WHAT YOU NEED TO DO:
Check each statement against the mailing list message about the sleeping function bug and answer yes if it agrees or no if it does not, quoting the deciding words exactly.
1. The default kernel config of Red Hat has CONFIG_DEBUG_SPINLOCK_SLEEP turned off.
2. The other user_string_* functions call _stp_strncpy_from_user.
3. Systemtap functions can reliably protect against page faults.

This is the mail archive of the
mailing list for the systemtap project.
RE: BUG: sleeping function called from invalid context at kernel/rwsem.c:20
- From: Martin Hunt <hunt at redhat dot com>
- To: "Stone, Joshua I" <joshua dot i dot stone at intel dot com>
- Cc: "Keshavamurthy, Anil S" <anil dot s dot keshavamurthy at intel dot com>, systemtap at sourceware dot org
- Date: Mon, 11 Sep 2006 10:09:03 -0400
- Subject: RE: BUG: sleeping function called from invalid context at kernel/rwsem.c:20
- Organization: Red Hat Inc.
- References: <C56DB814FAA30B418C75310AC4BB279D93832E@scsmsx413.amr.corp.intel.com>
On Fri, 2006-09-08 at 15:02 -0700, Stone, Joshua I wrote:
> On Friday, September 08, 2006 11:38 AM, Keshavamurthy Anil S wrote:
> > On Fri, Sep 08, 2006 at 11:09:48AM -0700, Keshavamurthy Anil S wrote:
> > More debugging resulted that Systemtap generated code is
> > calling down_read() in the probe handler code path.
> > down_read()->might_sleep()->__might_sleep(__FILE__, __LINE__);
> > If CONFIG_DEBUG_SPINLOCK_SLEEP is turned off, then we don;t see the
> > dump. But Red Hat's default kernel config has this option turned on.
> > Overall, looks to me that Systemtap in the first place should not use
> > rw_semaphore calls in the probe handler code path.
> The call stack you listed before showed that you were in
> ia64_page_fault, preceded by user_string_quoted.
Actually, ia64_do_page_fault(), which is calling down_read(). But
reading the sources for the most recent stable kernel, I don't see how
that can happen. ia64_do_page_fault calls notify_die(). Shouldn't
kprobes return 1 from there to indicate a kprobe is active? That would
cause ia64_do_page_fault to return before attempting the semaphore.
> That function is
> apparently not protecting against faults properly.
Systemtap functions cannot really protect against page faults. There is
no way to predict if one will be triggered or not. The protection
happens in the callback from the OS to kprobes, when kprobes must tell
the OS to not take the fault.
> calls _stp_text_str with the 'user' flag set. _stp_text_str only
> validates access_ok on the first byte of the string, and then it calls
> __get_user to read the rest. I thought that __get_user would catch
> faults, but maybe not...
It will handle faults cleanly if the OS is doing the right thing.
> The other user_string_* functions call _stp_strncpy_from_user, which
> checks access_ok on the length of the *destination* buffer. This also
> seems wrong, because the source might be a very short string, where
> reading a longer string would be invalid.
Unless you want to call access_ok on each attempted read of a byte, that
is the only way it can work. It's a tradeoff of efficiency for accuracy
but we error on the side of safety.

GIVEN RECORDS:
Computed values

trigonal ordered Hg0.5Zn0.5S in P3m1, no. 156 | PET-MAD-S 1.6 (machine-learned potential) | bulk elastic modulus 63 GPa
orthorhombic ordered Zr0.25Ti0.75O2 in C222, no. 21, Va_{Ti} (q = 0) (site 2 of 2), 36-site supercell | AM05 (remark: doubtful) | total spin moment m_s of the cell 3.999 μB
cubic SbO in Pm-3m, no. 221 | PBEsol | theoretical E_gap 0.00 eV
orthorhombic RhFeSc in Imma, no. 74 | LDA | magnetic moment per atom 0.67 μ_B/atom
Ga2TeSe in P-3m1, sheet, 4 layers | PBE+D3(BJ) | mean nearest-neighbour distance 2.512 angstrom | distance between the outermost atomic planes 29.17 angstrom | average interlayer spacing 8.048 angstrom
monoclinic AlIn2PAs2(010) surface in Cm, no. 8, 4.2 Å slab | HSE06@PBE | theoretical direct band gap 2.483 eV
orthorhombic Ti3CN2 in Cmmm, no. 65 | PET-MAD-S 1.6 (machine-learned potential) (remark: without LO-TO splitting) | highest phonon wavenumber at q = 0 (without LO–TO splitting) 612 cm⁻¹
Pb2SSe in P3m1, (11-20) surface, 4.2 Å film | PET-MAD-S 1.6 (machine-learned potential) | specific surface energy 0.22 J/m2
geikielite (TiMgO3), (0001) surface plane, 9.2 Å slab | BLYP | ionisation energy 5.80 eV
monoclinic GaIn2Al2P5 in Pm, no. 6, Va_{P} (q = 0) (site 8 of 10), 40 atoms per supercell, pure elements as reference | PBE | formation energy E_f 2.82 eV
hexagonal AlGaIn2O6 in P-6m2, no. 187 | r²SCAN | theoretical largest spacing between adjacent energy levels near the Fermi level 2.512 eV | theoretical E_gap (HOMO-LUMO) 2.512 eV
monoclinic Sn2ZrHfS8 in Pm, no. 6, nanosheet, 1L nanosheet | HSE06@PBE | theoretical E_gap 2.22 eV
ReMoW2SeS7, nanosheet | PBEsol | mean nearest-neighbour distance 2.398 angstrom | distance between the outermost atomic planes 3.287 angstrom | unit cell dimension a 3.179 angstrom | length of lattice vector b 10.91 angstrom | mean S–neighbor distance (3 nearest neighbors) 2.393 angstrom | mean Se–neighbor distance (3 nearest neighbors) 2.521 angstrom
wurtzite AlSb | PET-OMat-S (machine-learned potential) | volume per atom 30.2 Å^3/atom [measured: AlSb (F-43m): volume = 28.86 Å³/atom (diffraction)]
rhombohedral NbTi2Hf2N5 in R3m, no. 160, Hf_{Nb} (q = 0), 40 atoms per supercell, pure elements as reference | PBEsol | formation energy E_f -1.41 eV
monoclinic WNbN2Cl2 in Cm, no. 8, nanosheet, thickness of 2 layers | LDA | electronic density of states near the Fermi level (within about 0.2 eV) 0.295 states/eV per atom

RESULT:
1. No: "Red Hat's default kernel config has this option turned on."
2. Yes: "The other user_string_* functions call _stp_strncpy_from_user"
3. No: "Systemtap functions cannot really protect against page faults."